In Asia, we are taught from a young age that failure is the opposite of success. When we do poorly at school, we are told by our teachers we are a bad or less hardworking student; when our business runs into trouble, we risk being criticised for humiliating our family.
“Asians have a strong ‘save face’ mentality where they're generally unforgiving of failures, as it is perceived that failures mean weakness,” said Jacqueline Low, the former COO of Singapore-based corporate services firm Hawksford, in an interview with CNBC. This, she added, places unnecessary pressure on individuals to meet the expectations of others and a negative reaction when they fail to do so.
But the truth is, a society that isn’t willing to take risks for fear of failing isn’t ideal for business or innovation.
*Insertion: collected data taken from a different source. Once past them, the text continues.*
Relaxed structures: Fm-3m Pd(111) on R-3m Ca2PI(10-14)

17 cells of Pd(111) on 3 of Ca2PI(10-14), with [3-41] along [3-2-1-1]; the film is strained by +3.0% and −0.7% in the plane and −0.9% along its normal. The learned potential PET-MAD placed the film on the substrate, for up to three pairs of terminations. DFT then relaxed up to 6 Å on each side of the interface, with the rest of the substrate held and the rest of the film rigid, and the same atoms of each slab alone.

The interface (Ca36I18P18Pd102), relaxed in r2SCAN+rVV10:
174
Lattice="4.289 8.8878 0 -8.578 8.8878 0 0 0 43.2" pbc="T T F"
I -2.145 3.005 7.11
I -6.434 11.893 7.11
I -2.145 11.893 7.11
Ca -4.289 5.642 7.157
Ca 0 5.642 7.157
P -6.434 7.388 7.244
P -2.144 7.388 7.244
P 2.144 7.388 7.244
Ca -4.289 14.529 7.157
Ca 0 0.368 7.467
Ca -4.289 9.256 7.467
Ca 0 9.256 7.467
Ca -6.434 7.644 10.068
Ca -2.145 7.644 10.068
Ca 2.144 7.644 10.068
P 0 0.621 10.299
I -4.29 5.045 10.328
I -0.001 5.045 10.328
P -4.289 9.509 10.299
P 0 9.509 10.299
I -4.29 13.932 10.328
Ca -2.144 2.474 10.504
Ca -6.433 11.362 10.504
Ca -2.144 11.362 10.504
Ca 0 0.82 13.122
Ca -4.289 9.708 13.122
Ca 0 9.708 13.122
P -2.144 2.679 13.366
I -6.434 7.122 13.366
I -2.144 7.122 13.366
I 2.144 7.122 13.366
P -6.433 11.566 13.366
P -2.144 11.566 13.366
Ca -4.289 4.537 13.61
Ca 0 4.537 13.61
Ca -4.289 13.425 13.61
Ca -2.144 2.89 16.206
Ca -6.434 11.778 16.206
Ca -2.144 11.778 16.206
I 0 0.304 16.45
P -4.289 4.748 16.45
P 0 4.748 16.45
I -4.289 9.192 16.45
I 0 9.192 16.45
P -4.289 13.636 16.45
Ca -2.144 6.606 16.694
Ca 2.144 6.607 16.694
Ca -2.144 15.494 16.694
Ca -4.283 4.955 19.256
Ca -0.028 4.976 19.255
Ca -4.286 13.832 19.271
I -2.107 2.257 19.437
I -2.179 11.183 19.442
P -2.187 6.842 19.541
P 2.161 6.795 19.548
I -6.451 11.135 19.488
P -6.429 6.83 19.597
Ca 0.001 8.632 19.778
Ca -4.3 8.637 19.864
Ca -4.302 17.475 19.904
I -0.097 4.343 22.312
I 0.076 13.189 22.313
I -4.298 13.216 22.385
Ca -6.384 6.677 22.512
Ca 2.019 6.778 22.484
Ca -2.131 6.901 22.492
P -0.012 8.837 22.494
Ca 2.131 10.708 22.716
Ca -2.058 10.832 22.678
Ca -6.509 10.927 22.72
P -4.328 8.852 23.221
P -4.282 17.616 23.203
Pd -0.033 8.786 24.803
Pd 0.191 1.492 24.902
Pd -4.553 7.153 24.866
Pd 2.702 8.303 24.907
Pd -2.756 9.269 24.944
Pd -4.844 14.547 24.935
Pd -0.784 4.074 24.994
Pd -3.554 4.587 24.989
Pd -7.36 7.749 24.954
Pd -5.551 9.793 24.997
Pd -3.821 11.906 24.984
Pd -2.066 13.999 25.034
Pd 0.951 6.17 25.059
Pd -1.031 11.421 25.13
Pd -6.595 12.474 25.082
Pd -1.772 6.668 25.16
Pd 1.68 10.903 25.257
Pd -4.793 5.636 27.222
Pd 2.539 6.654 27.219
Pd -5.817 8.21 27.229
Pd -1.267 9.751 27.222
Pd -4.028 10.332 27.243
Pd -6.797 10.818 27.22
Pd -3.296 15.043 27.238
Pd -4.31 17.648 27.244
Pd -0.955 2.474 27.279
Pd 0.749 4.577 27.305
Pd -2.023 5.046 27.284
Pd -0.25 7.193 27.283
Pd -3.072 7.711 27.272
Pd 1.494 9.213 27.261
Pd -2.294 12.425 27.298
Pd -5.035 12.949 27.269
Pd 0.461 11.921 27.37
Pd 0.54 2.958 29.484
Pd -2.24 3.476 29.501
Pd 2.295 5.067 29.482
Pd -0.496 5.577 29.491
Pd -3.272 6.098 29.47
Pd -6.041 6.633 29.462
Pd 1.285 7.658 29.468
Pd -1.505 8.192 29.471
Pd -4.283 8.725 29.466
Pd -7.048 9.243 29.459
Pd 3.042 9.76 29.479
Pd 0.262 10.268 29.484
Pd -2.499 10.805 29.477
Pd -5.277 11.33 29.469
Pd -0.755 12.924 29.503
Pd -3.524 13.438 29.483
Pd -4.524 16.044 29.461
Pd 0.288 1.376 31.685
Pd -0.721 3.99 31.685
Pd -3.496 4.513 31.685
Pd 1.045 6.081 31.685
Pd -1.73 6.604 31.685
Pd -4.505 7.127 31.685
Pd -7.28 7.649 31.685
Pd 2.811 8.172 31.685
Pd 0.036 8.695 31.685
Pd -2.739 9.218 31.685
Pd -5.514 9.741 31.685
Pd 1.802 10.786 31.685
Pd -0.973 11.309 31.685
Pd -3.748 11.832 31.685
Pd -6.524 12.355 31.685
Pd -1.982 13.923 31.685
Pd -4.757 14.446 31.685
Pd -0.952 2.39 33.878
Pd 0.814 4.482 33.878
Pd -1.961 5.004 33.878
Pd -4.736 5.527 33.878
Pd 2.58 6.573 33.878
Pd -0.195 7.096 33.878
Pd -2.97 7.619 33.878
Pd -5.746 8.141 33.878
Pd 1.571 9.187 33.878
Pd -1.204 9.71 33.878
Pd -3.979 10.232 33.878
Pd -6.755 10.755 33.878
Pd 0.562 11.801 33.878
Pd -2.213 12.324 33.878
Pd -4.989 12.847 33.878
Pd -3.223 14.938 33.878
Pd -4.232 17.552 33.878
Pd 0.578 2.884 36.106
Pd -2.198 3.406 36.106
Pd 2.344 4.975 36.106
Pd -0.432 5.498 36.106
Pd -3.207 6.021 36.106
Pd -5.982 6.543 36.106
Pd 1.334 7.589 36.106
Pd -1.441 8.112 36.106
Pd -4.216 8.635 36.106
Pd -6.991 9.157 36.106
Pd 3.1 9.68 36.106
Pd 0.325 10.203 36.106
Pd -2.45 10.726 36.106
Pd -5.225 11.249 36.106
Pd -0.684 12.817 36.106
Pd -3.459 13.34 36.106
Pd -4.468 15.954 36.106

The strained slab of Fm-3m Pd(111) alone (Pd102), relaxed in r2SCAN+rVV10:
102
Lattice="4.289 8.8878 0 -8.578 8.8878 0 0 0 25.6" pbc="T T F"
Pd 0.212 1.485 7.276
Pd -0.795 4.099 7.277
Pd -3.574 4.624 7.278
Pd 0.969 6.191 7.276
Pd -1.805 6.713 7.275
Pd -4.581 7.235 7.276
Pd -7.358 7.76 7.277
Pd 2.734 8.284 7.277
Pd -0.04 8.805 7.277
Pd -2.815 9.326 7.277
Pd -5.59 9.848 7.276
Pd 1.722 10.9 7.276
Pd -1.051 11.42 7.277
Pd -3.825 11.94 7.277
Pd -6.6 12.464 7.276
Pd -2.062 14.034 7.277
Pd -4.835 14.556 7.277
Pd -1.024 2.481 9.505
Pd 0.742 4.573 9.505
Pd -2.034 5.094 9.505
Pd -4.811 5.618 9.506
Pd 2.507 6.665 9.505
Pd -0.269 7.186 9.505
Pd -3.043 7.707 9.505
Pd -5.818 8.232 9.505
Pd 1.498 9.28 9.505
Pd -1.277 9.801 9.505
Pd -4.052 10.322 9.505
Pd -6.826 10.846 9.504
Pd 0.488 11.892 9.506
Pd -2.288 12.415 9.506
Pd -5.062 12.938 9.505
Pd -3.297 15.03 9.506
Pd -4.305 17.644 9.505
Pd 0.516 2.958 11.704
Pd -2.26 3.481 11.704
Pd 2.281 5.05 11.704
Pd -0.494 5.572 11.704
Pd -3.269 6.095 11.704
Pd -6.045 6.619 11.704
Pd 1.271 7.664 11.704
Pd -1.504 8.186 11.704
Pd -4.279 8.709 11.704
Pd -7.053 9.233 11.703
Pd 3.038 9.755 11.704
Pd 0.263 10.277 11.704
Pd -2.512 10.8 11.704
Pd -5.287 11.324 11.704
Pd -0.747 12.892 11.704
Pd -3.522 13.415 11.704
Pd -4.531 16.03 11.704
Pd 0.289 1.351 13.904
Pd -0.72 3.965 13.904
Pd -3.495 4.487 13.904
Pd 1.046 6.056 13.904
Pd -1.729 6.579 13.904
Pd -4.504 7.101 13.904
Pd -7.28 7.624 13.904
Pd 2.812 8.147 13.904
Pd 0.037 8.67 13.904
Pd -2.738 9.193 13.904
Pd -5.513 9.716 13.904
Pd 1.803 10.761 13.904
Pd -0.972 11.284 13.904
Pd -3.747 11.807 13.904
Pd -6.523 12.329 13.904
Pd -1.981 13.898 13.904
Pd -4.757 14.421 13.904
Pd -0.951 2.365 16.098
Pd 0.815 4.456 16.098
Pd -1.96 4.979 16.098
Pd -4.736 5.502 16.098
Pd 2.581 6.548 16.098
Pd -0.194 7.071 16.098
Pd -2.97 7.593 16.098
Pd -5.745 8.116 16.098
Pd 1.572 9.162 16.098
Pd -1.203 9.684 16.098
Pd -3.979 10.207 16.098
Pd -6.754 10.73 16.098
Pd 0.563 11.776 16.098
Pd -2.213 12.299 16.098
Pd -4.988 12.821 16.098
Pd -3.222 14.913 16.098
Pd -4.231 17.527 16.098
Pd 0.578 2.858 18.325
Pd -2.197 3.381 18.325
Pd 2.344 4.95 18.325
Pd -0.431 5.473 18.325
Pd -3.206 5.995 18.325
Pd -5.981 6.518 18.325
Pd 1.335 7.564 18.325
Pd -1.44 8.087 18.325
Pd -4.215 8.609 18.325
Pd -6.991 9.132 18.325
Pd 3.101 9.655 18.325
Pd 0.326 10.178 18.325
Pd -2.449 10.701 18.325
Pd -5.224 11.223 18.325
Pd -0.683 12.792 18.325
Pd -3.458 13.315 18.325
Pd -4.468 15.929 18.325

As the late CEO and chairman of IBM Thomas Watson Sr once said: “The fastest way to succeed is to double your failure rate.”
While the concept of celebrating failure isn’t new, it wasn’t long ago when it really took off. For this, experts are thanking social media for making it easier to share our professional challenges and defeats. After all, we know that being able to talk about these issues and learn from others is the key to improving our productivity and boosting our professional growth. Here, we ask Gen.T honourees to weigh in on why failure is the best teacher in business and life.
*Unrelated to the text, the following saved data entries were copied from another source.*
Relaxed structures: Ag2GeSiTe4

A uniaxial stress strained Ag2GeSiTe4 along [001]. Positive strain is tensile. Indices refer to the conventional cell of the ordered crystal (Fmm2). The atoms and the rest of the lattice relaxed, so that the only stress is the imposed one.

Ag2GeSiTe4 (Fmm2), relaxed in HSE06 (VASP):
{"group": "Fmm2", "cell": {"a": 8.264, "b": 9.835, "c": 12.171}, "sites": [["Ag", "8b", 0.25, 0.25, 0.4993], ["Ge", "4a", 0, 0, 0.233], ["Si", "4a", 0, 0, 0.7579], ["Te", "8c", 0, 0.2189, 0.6552], ["Te", "8d", 0.2464, 0, 0.8868]]}

Ag2GeSiTe4 (Fmm2), -2% uniaxial strain along [001], relaxed in HSE06 (VASP):
{"group": "Fmm2", "cell": {"a": 8.321, "b": 9.877, "c": 11.935}, "sites": [["Ag", "8b", 0.25, 0.25, 0.4992], ["Ge", "4a", 0, 0, 0.2313], ["Si", "4a", 0, 0, 0.7581], ["Te", "8c", 0, 0.2195, 0.6553], ["Te", "8d", 0.2466, 0, 0.8876]]}

Ag2GeSiTe4 (Fmm2), -2% uniaxial strain along [001], relaxed in PBEsol (VASP):
{"group": "Fmm2", "cell": {"a": 8.328, "b": 9.822, "c": 11.482}, "sites": [["Ag", "8b", 0.25, 0.25, 0.499], ["Ge", "4a", 0, 0, 0.2275], ["Si", "4a", 0, 0, 0.7577], ["Te", "8c", 0, 0.2251, 0.6537], ["Te", "8d", 0.249, 0, 0.8914]]}

Ag2GeSiTe4 (Fmm2), -2% uniaxial strain along [001], relaxed in r2SCAN (VASP):
{"group": "Fmm2", "cell": {"a": 8.336, "b": 9.895, "c": 11.811}, "sites": [["Ag", "8b", 0.25, 0.25, 0.4986], ["Ge", "4a", 0, 0, 0.2304], ["Si", "4a", 0, 0, 0.7577], ["Te", "8c", 0, 0.2211, 0.6548], ["Te", "8d", 0.2475, 0, 0.8893]]}

Ag2GeSiTe4 (Fmm2), -1% uniaxial strain along [001], relaxed in HSE06 (VASP):
{"group": "Fmm2", "cell": {"a": 8.291, "b": 9.855, "c": 12.057}, "sites": [["Ag", "8b", 0.25, 0.25, 0.4992], ["Ge", "4a", 0, 0, 0.2323], ["Si", "4a", 0, 0, 0.7579], ["Te", "8c", 0, 0.2192, 0.6552], ["Te", "8d", 0.2464, 0, 0.8872]]}

Ag2GeSiTe4 (Fmm2), -1% uniaxial strain along [001], relaxed in PBEsol (VASP):
{"group": "Fmm2", "cell": {"a": 8.293, "b": 9.8, "c": 11.599}, "sites": [["Ag", "8b", 0.25, 0.25, 0.499], ["Ge", "4a", 0, 0, 0.2285], ["Si", "4a", 0, 0, 0.7575], ["Te", "8c", 0, 0.2247, 0.6536], ["Te", "8d", 0.2489, 0, 0.8912]]}

Ag2GeSiTe4 (Fmm2), -1% uniaxial strain along [001], relaxed in r2SCAN (VASP):
{"group": "Fmm2", "cell": {"a": 8.303, "b": 9.873, "c": 11.932}, "sites": [["Ag", "8b", 0.25, 0.25, 0.4986], ["Ge", "4a", 0, 0, 0.2312], ["Si", "4a", 0, 0, 0.7577], ["Te", "8c", 0, 0.2206, 0.6547], ["Te", "8d", 0.2475, 0, 0.889]]}

Ag2GeSiTe4 (Fmm2), +1% uniaxial strain along [001], relaxed in HSE06 (VASP):
{"group": "Fmm2", "cell": {"a": 8.236, "b": 9.81, "c": 12.3}, "sites": [["Ag", "8b", 0.25, 0.25, 0.4994], ["Ge", "4a", 0, 0, 0.2338], ["Si", "4a", 0, 0, 0.7579], ["Te", "8c", 0, 0.2184, 0.6551], ["Te", "8d", 0.2463, 0, 0.8864]]}

Ag2GeSiTe4 (Fmm2), +1% uniaxial strain along [001], relaxed in PBEsol (VASP):
{"group": "Fmm2", "cell": {"a": 8.224, "b": 9.757, "c": 11.833}, "sites": [["Ag", "8b", 0.25, 0.25, 0.4989], ["Ge", "4a", 0, 0, 0.2304], ["Si", "4a", 0, 0, 0.7574], ["Te", "8c", 0, 0.2238, 0.6533], ["Te", "8d", 0.2487, 0, 0.8906]]}

Ag2GeSiTe4 (Fmm2), +1% uniaxial strain along [001], relaxed in r2SCAN (VASP):
{"group": "Fmm2", "cell": {"a": 8.245, "b": 9.827, "c": 12.173}, "sites": [["Ag", "8b", 0.25, 0.25, 0.4988], ["Ge", "4a", 0, 0, 0.2328], ["Si", "4a", 0, 0, 0.7577], ["Te", "8c", 0, 0.2196, 0.6545], ["Te", "8d", 0.2474, 0, 0.8882]]}

Ag2GeSiTe4 (Fmm2), +2% uniaxial strain along [001], relaxed in HSE06 (VASP):
{"group": "Fmm2", "cell": {"a": 8.211, "b": 9.787, "c": 12.422}, "sites": [["Ag", "8b", 0.25, 0.25, 0.4996], ["Ge", "4a", 0, 0, 0.2346], ["Si", "4a", 0, 0, 0.7579], ["Te", "8c", 0, 0.2179, 0.655], ["Te", "8d", 0.2463, 0, 0.8859]]}

Ag2GeSiTe4 (Fmm2), +2% uniaxial strain along [001], relaxed in PBEsol (VASP):
{"group": "Fmm2", "cell": {"a": 8.197, "b": 9.733, "c": 11.95}, "sites": [["Ag", "8b", 0.25, 0.25, 0.499], ["Ge", "4a", 0, 0, 0.2315], ["Si", "4a", 0, 0, 0.7573], ["Te", "8c", 0, 0.2234, 0.6531], ["Te", "8d", 0.2484, 0, 0.8903]]}

Ag2GeSiTe4 (Fmm2), +2% uniaxial strain along [001], relaxed in r2SCAN (VASP):
{"group": "Fmm2", "cell": {"a": 8.22, "b": 9.803, "c": 12.293}, "sites": [["Ag", "8b", 0.25, 0.25, 0.4989], ["Ge", "4a", 0, 0, 0.2338], ["Si", "4a", 0, 0, 0.7576], ["Te", "8c", 0, 0.2193, 0.6543], ["Te", "8d", 0.2471, 0, 0.8878]]}

Ag2GeSiTe4 (Fmm2), +2% uniaxial strain along [001], other dimensions held, relaxed in HSE06 (VASP):
{"group": "Fmm2", "cell": {"a": 8.262, "b": 9.833, "c": 12.422}, "sites": [["Ag", "8b", 0.25, 0.25, 0.4999], ["Ge", "4a", 0, 0, 0.2351], ["Si", "4a", 0, 0, 0.7576], ["Te", "8c", 0, 0.2177, 0.6547], ["Te", "8d", 0.2454, 0, 0.8858]]}

Ag2GeSiTe4 (Fmm2), +2% uniaxial strain along [001], other dimensions held, relaxed in PBEsol (VASP):
{"group": "Fmm2", "cell": {"a": 8.259, "b": 9.778, "c": 11.95}, "sites": [["Ag", "8b", 0.25, 0.25, 0.4994], ["Ge", "4a", 0, 0, 0.2322], ["Si", "4a", 0, 0, 0.7569], ["Te", "8c", 0, 0.2232, 0.6526], ["Te", "8d", 0.2473, 0, 0.8902]]}

Ag2GeSiTe4 (Fmm2), +2% uniaxial strain along [001], other dimensions held, relaxed in r2SCAN (VASP):
{"group": "Fmm2", "cell": {"a": 8.274, "b": 9.85, "c": 12.293}, "sites": [["Ag", "8b", 0.25, 0.25, 0.4992], ["Ge", "4a", 0, 0, 0.2344], ["Si", "4a", 0, 0, 0.7573], ["Te", "8c", 0, 0.2189, 0.654], ["Te", "8d", 0.2463, 0, 0.8877]]}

Failure is a necessary evil
Setbacks are part of life and when we accept this fact, “nothing can stop you from achieving your true purpose”, says Iqbal Ameer, CEO of Malaysia-based lifestyle and experiential marketing specialist Livescape Group, which is behind Asia’s biggest festival at sea, It’s the Ship.
In 2014, Ameer and his team had to overcome a major setback when it had to cancel its three-day Future Music Festival Asia in Kuala Lumpur after several festival-goers died of a drug overdose. They also had to cancel the Singapore edition of the music festival the following year, after failing to get their public entertainment licence application approved by local authorities.
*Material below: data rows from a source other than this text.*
Relaxed surfaces of KErTe2 (R-3m)

Miller indices refer to the conventional cell with roughly a = 4.4 Å, c = 24.6 Å. A slab's termination, or an adsorbate's site, needn't be the most stable one. Unless it was free, the lattice is the bulk crystal's, which may come from another functional.

A (10-14) slab (5 Er, 5 K and 10 Te atoms), relaxed in r2SCAN+rVV10:
20
Lattice="4.4193 0 0 0 9.5724 0 0 0 28.8632" pbc="T T F"
Te 0 6.161 7.687
K 2.21 3.423 7.769
Te 0 0.68 8.104
Er 2.21 8.114 8.232
K 0 5.472 11.135
Er 0 0.747 11.179
Te 2.21 8.167 11.154
Te 2.21 2.83 11.341
Te 0 0.638 14.253
Er 2.21 2.746 14.432
K 2.21 7.532 14.432
Te 0 4.854 14.611
Te 2.21 2.662 17.522
K 0 0.02 17.728
Er 0 4.745 17.684
Te 2.21 6.897 17.71
Er 2.21 6.95 20.631
Te 0 4.812 20.759
K 2.21 2.069 21.094
Te 0 8.903 21.176

A (10-17) slab (12 Er, 12 K and 24 Te atoms), relaxed in r2SCAN+rVV10:
48
Lattice="8.8387 0 0 -2.2097 12.0557 0 0 0 30.9865" pbc="T T F"
K 6.627 11.66 7.791
Te 0.026 9.375 8.674
Te 4.394 9.372 8.673
Te -0.004 5.337 9.357
Te 4.424 5.362 9.372
Er 2.206 7.379 9.373
Er 6.633 7.398 9.391
K 2.247 2.886 10.319
K 6.593 2.885 10.324
Te 0 0.341 11.164
Te 4.419 0.321 11.19
Er 0.016 10.323 11.591
Er 4.403 10.321 11.586
Te 2.208 8.235 12.165
Te 6.631 8.253 12.181
K -0.004 5.645 12.901
K 4.424 5.655 12.912
Te 2.21 3.152 13.812
Te 6.628 3.152 13.814
Er -0.002 1.074 14.197
Er 4.421 1.058 14.179
Te -0.01 11.044 14.579
Te 4.429 11.041 14.577
K 2.207 8.508 15.489
K 6.632 8.502 15.498
Te 0.01 5.966 16.408
Te 4.41 5.969 16.41
Er 2.212 3.88 16.79
Er 6.627 3.896 16.808
Te -0.001 1.802 17.175
Te 4.42 1.802 17.172
K 0.004 11.365 18.085
K 4.415 11.355 18.075
Te 2.208 8.757 18.806
Te 6.631 8.775 18.821
Er -0.016 6.687 19.396
Er 4.436 6.689 19.4
Te 2.21 4.614 19.822
Te 6.629 4.634 19.796
K -0.037 2.068 20.668
K 4.455 2.069 20.663
Er 2.206 9.612 21.596
Er 6.633 9.631 21.613
Te 4.415 11.649 21.615
Te 0.004 11.674 21.63
Te -0.026 7.635 22.313
Te 4.445 7.638 22.313
K 2.212 5.351 23.196

A (10-11) slab (8 Er, 8 K and 16 Te atoms), relaxed in r2SCAN+rVV10:
32
Lattice="8.4913 0 0 2.3001 8.5341 0 0 0 30.6825" pbc="T T F"
K 2.543 8.493 7.702
Te 3.19 1.423 8.541
Te 4.279 5.716 8.571
Er 5.162 3.206 9.865
Er 6.324 7.429 9.874
Te 6.589 0.522 10.573
Te 7.689 4.784 10.618
K 1.131 2.033 11.378
K 2.243 6.215 11.399
Te 4.096 3.462 12.576
Te 5.243 7.753 12.572
Er 6.563 5.1 13.448
Er 5.426 0.823 13.453
Te 7.776 2.483 14.434
Te 8.934 6.745 14.427
K 2.302 3.952 15.344
K 3.449 8.229 15.338
Te 4.165 1.164 16.249
Te 5.308 5.437 16.256
Er 6.515 2.824 17.23
Er 7.678 7.081 17.234
Te 7.845 0.185 18.106
Te 8.999 4.428 18.11
K 2.319 1.615 19.304
K 3.507 5.966 19.283
Te 5.352 3.125 20.11
Te 6.552 7.397 20.064
Er 6.779 0.441 20.817
Er 7.917 4.752 20.809
Te 8.751 2.224 22.141
Te 9.963 6.466 22.111
K 3.207 3.689 22.98

A (0001) slab (4 Er, 4 K and 8 Te atoms), relaxed in r2SCAN+rVV10:
16
Lattice="4.4193 0 0 0 7.6545 0 0 0 31.7577" pbc="T T F"
K 0 0 8.152
Te 0 2.604 10.101
Te 2.21 6.329 10.133
Er 2.21 1.303 11.789
Er 0 5.079 11.85
Te 0 0.005 13.496
Te 2.21 3.821 13.535
K 0 2.529 15.898
K 2.21 6.402 15.86
Te 0 5.109 18.222
Te 2.21 1.27 18.262
Er 2.21 3.851 19.907
Er 0 7.627 19.969
Te 0 2.602 21.625
Te 2.21 6.326 21.656
K 2.21 1.275 23.606

A (11-26) slab (7 Er, 7 K and 14 Te atoms), relaxed in r2SCAN+rVV10:
28
Lattice="7.6545 0 0 2.5515 9.2261 0 0 0 28.8224" pbc="T T F"
Te 5.285 7.436 7.739
K 6.359 4.211 8.385
Er 7.688 8.334 9.026
Te 7.437 0.896 9.246
Te 9.026 5.897 9.772
K 2.496 2.791 10.449
Er 3.852 7.599 10.369
Te 6.34 8.999 11.505
Te 5.084 4.991 11.607
K 6.377 1.85 12.454
Er 7.67 6.384 12.532
Te 2.563 7.916 13.247
Te 1.293 3.863 13.586
K 2.552 0.759 14.411
Er 3.827 5.372 14.411
Te 6.361 6.88 15.236
Te 5.091 2.828 15.576
Er 7.639 4.359 16.29
K 8.932 8.893 16.369
Te 2.571 5.753 17.215
Te 1.314 1.744 17.317
K 5.158 7.952 18.373
Er 3.803 3.145 18.454
Te 6.283 4.847 19.051
Te 5.321 0.621 19.577
Er 7.621 2.41 19.796
K 8.95 6.533 20.437
Te 2.37 3.308 21.083

A (21-31) slab (16 Er, 16 K and 32 Te atoms), relaxed in r2SCAN+rVV10:
64
Lattice="11.6924 0 0 5.011 16.2264 0 0 0 27.1121" pbc="T T F"
K 16.279 16.111 7.73
Te 11.635 5.015 7.776
Te 14.019 13.605 8.003
Te 6.863 2.333 8.709
Te 9.292 10.574 8.725
K 6.663 8.038 8.93
Er 9.34 3.792 9.037
Er 11.786 12.023 9.025
K 9.334 16.145 9.016
Te 4.108 5.602 9.452
Te 6.571 13.877 9.49
Er 1.642 4.124 10.046
K 11.049 7.832 10.052
Er 4.077 12.375 10.112
Te 13.514 10.292 10.513
Te 11.016 2.034 10.594
K 13.323 16.083 10.629
Te 8.389 5.628 11.066
Te 10.827 13.767 11.142
Er 5.812 3.85 11.187
Er 8.287 12.002 11.226
Te 3.341 2.089 11.62
Te 5.795 10.281 11.573
K 3.433 7.71 12.028
K 5.982 15.843 12.246
Te 12.435 5.526 12.468
Te 14.944 13.696 12.588
Er 9.962 3.726 12.995
Er 12.468 11.851 12.97
Te 7.452 2.098 13.241
Te 9.962 10.221 13.155
K 7.526 7.782 13.471
K 10.012 15.87 13.641
Te 5.076 5.327 13.871
Te 7.576 13.431 13.957
Er 2.565 3.7 14.117
Er 5.071 11.801 14.142
Te 14.287 9.955 14.524
Te 11.785 1.9 14.644
K 11.557 7.809 14.866
K 14.106 15.941 15.084
Te 9.187 5.336 15.492
Te 11.744 13.371 15.539
Er 6.716 3.576 15.925
Er 9.252 11.65 15.886
Te 4.138 1.797 16.046
Te 6.711 9.884 15.97
Te 13.204 5.392 16.518
K 4.216 7.568 16.483
Te 15.717 13.359 16.599
Er 13.462 11.276 17
Er 10.885 3.301 17.066
K 6.49 15.82 17.06
Te 10.968 9.775 17.622
Te 8.42 1.823 17.66
Er 3.187 3.634 18.075
K 8.205 7.507 18.096
Er 5.753 11.629 18.087
K 10.875 15.614 18.182
Te 5.664 5.092 18.403
Te 8.247 13.078 18.387
Te 3.519 10.047 19.109
Te 0.893 2.41 19.336
K 12.952 7.54 19.382

A (01-12) slab (4 Er, 4 K and 8 Te atoms), relaxed in r2SCAN+rVV10:
16
Lattice="4.4193 0 0 0 8.4913 0 0 0 29.9637" pbc="T T F"
Te 0 0.944 7.798
K 0 6.332 9.269
Er 2.21 1.654 9.578
Te 0 3.22 11.176
Te 2.21 7.923 11.512
Er 0 0.836 13.154
K 2.21 4.972 13.173
Te 2.21 2.009 14.889
Te 0 6.924 15.074
K 0 3.961 16.791
Er 2.21 8.097 16.809
Te 0 1.009 18.451
Te 2.21 5.713 18.788
Er 0 7.278 20.385
K 2.21 2.6 20.694
Te 2.21 7.989 22.166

Rather than feel beaten down, Ameer considers these failures an essential part of the entrepreneurial journey. “As entrepreneurs, we shouldn’t forget that this infinite loop is the life we chose when we decided to become our own boss,” he says. “What we should do is fail fast in order to succeed in the long term.”
And when you fail again? He says: “It may be worse than before or not as bad. However, the feeling you get is definitely less [impactful]—and that is what we call experience.”